D. There is a material breach of any obligation under
Section 15.
E. Any Transfer that requires our prior written consent
occurs without you having obtained that prior written consent.
F. We discover that you made a material
misrepresentation or omitted a material fact in the information that was
furnished to us in connection with our decision to enter into this Agreement.
G. You knowingly falsify any report required to be
furnished to us or make any material misrepresentation in your dealings with us.
H. You fail to open your Rubio's Store for business
within 60 days after we first authorize the opening of your Rubio's Store.

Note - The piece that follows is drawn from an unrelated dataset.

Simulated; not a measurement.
{"formula": "TiNi12", "space_group": "I4/mmm", "property": "electric field gradients and quadrupole couplings", "method": {"name": "r²SCAN", "program": "our DFT code", "known_error": "In our tests on 74 crystals, none a known magnet or with a U, 83 quadrupole couplings lay typically 10% from the measured ones, but small ones can be far off, and in four salts with nearly degenerate d orbitals Fe's Mössbauer splittings were mostly 1.6 to 3 times too large."}, "notes": ["The gradients are for atoms at rest. Vzz is the tensor's principal value of largest size. A coupling is the size of eQVzz/h, for the isotope's tabulated quadrupole moment Q (Stone, IAEA, INDC(NDS)-0833, 2021). A site's number counts its element's sites in the structure's order.", "The gradients are those of the magnetic state, whose order, uneven filling of the orbitals or slight distortion can give a site a gradient or an asymmetry that the structure's symmetry forbids. Where it makes a site's atoms differ, the largest is given. An NQR line leaves out the hyperfine field of that order, which would split it.", "The remaining notes are on the crystal's structure and ground state.", "r²SCAN can give a metal moments that are too large, or that the real one lacks, and can choose the wrong order."], "caution": "Some of these results are doubtful; see the notes after them.", "structure": {"cell": {"a": 7.969, "c": 4.593}, "sites": [["Ti", "2a", 0, 0, 0], ["Ni", "8f", 0.25, 0.25, 0.25], ["Ni", "8i", 0.3504, 0, 0], ["Ni", "8j", 0.2869, 0.5, 0]], "relaxed_in": "r²SCAN", "starting_structure": "a guess, made by putting other elements into a known structure and scaling its cell"}, "values": {"sites": {"Ti": {"Vzz_1e21_V_per_m2": -0.76, "asymmetry": 0.0, "Vzz_axis": "along c", "isotope": "49Ti", "quadrupole_coupling_size_MHz": 4.55, "highest_NQR_line_MHz": 0.974}, "Ni1": {"Vzz_1e21_V_per_m2": -0.41, "asymmetry": 0.04, "isotope": "61Ni", "quadrupole_coupling_size_MHz": 1.59, "highest_NQR_line_MHz": 0.794}, "Ni2": {"Vzz_1e21_V_per_m2": 1.64, "asymmetry": 0.75, "isotope": "61Ni", "quadrupole_coupling_size_MHz": 6.41, "highest_NQR_line_MHz": 3.5}, "Ni3": {"Vzz_1e21_V_per_m2": 0.97, "asymmetry": 0.76, "isotope": "61Ni", "quadrupole_coupling_size_MHz": 3.78, "highest_NQR_line_MHz": 2.07}}}, "ground_state": {"method": "r²SCAN", "program": "our DFT code", "energy_above_hull_meV_per_atom": 163, "magnetic_order": "ferrimagnetic"}, "notes_on_the_results": {"notes": ["The gradient at Ni1, Ni2 and Ni3 is less sure than the known error says. In our repeats of gradients over 0.3 × 10²¹ V/m² that passed our other checks, our DFT code's and VASP's sizes differed by over a quarter at 17 of 48 sites of Ni and 12 of 44 of Ir, against 4% of all others.", "At Ni1, Ni2 and Ni3, a coarser mesh of k-points may change the gradient by up to a quarter, or by 0.04 × 10²¹ V/m² where it is small."]}, "run_times": {"this_property": ["Our DFT code, r²SCAN single point with electric field gradients, 2 runs (13 atoms, spin-polarised): 69 s (768 k-points) and 1.8 min (1,296 k-points) on 16 vCPUs (Intel Xeon)."]}}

I. We make a reasonable determination that continued
operation of your Rubio's Store by you will result in an imminent danger to
public health or safety.
J. You lose possession of the Premises through your own
fault or your failure to extend the lease for the Premises through the Initial
Term of this Agreement.
K. You or any member of the Control Group are convicted
of, or plead no contest to, a felony charge; a crime involving moral turpitude;
or any other crime or offense that is reasonably likely, in our sole opinion to
adversely affect us or the System.
L. You or any member of the Control Group remain in
default beyond the applicable cure period under any other agreement with us or
any Rubio's Affiliate; provided that, if the default is by a member of the
Control Group, you receive written notice of the default and a 30 day period to
cure the default.
M. You fail or refuse to comply with any other provision
of this Agreement and do not correct the failure or refusal within 30 days (10
days for monetary defaults) after receiving written notice of default. Except
for monetary defaults, if the default cannot be corrected within 30 days, you
shall have that additional time to correct the default as reasonably required
(not to exceed 90 days) provided that you begin taking the actions necessary to
correct the default during the 30-day cure period and diligently and in good
faith pursue those actions to completion. You will be in default under this
Section 16.1M. for any failure to materially comply with any of the requirements
imposed by this Agreement, or to carry out the terms of this Agreement in good
faith. If you have received 2 or more notices of default pursuant to this
Section 16.1.M. within the previous 12 months, we shall be entitled to send you
a notice of termination upon your next default under this Section 16.1.M. in
that 12-month period without providing you an opportunity to remedy that
default.
16.2. TERMINATION FOLLOWING INSPECTION. We have the right to
periodically conduct inspections of your Rubio's Store to evaluate your
compliance with the System and this Agreement. Following each inspection, we
will provide you an inspection report listing your score on the inspection and
those conditions at your Rubio's Store that must be rectified. If you fail to
achieve a passing Systems Standards Score on an inspection, the inspection
report shall constitute a notice of default. If you fail to achieve a passing
Systems Standards Score on the next inspection (which shall be conducted at
least 30 days after your receipt of the inspection report for the prior
inspection), we may terminate this Agreement, without opportunity to cure, by
providing you written notice of termination along with the inspection report.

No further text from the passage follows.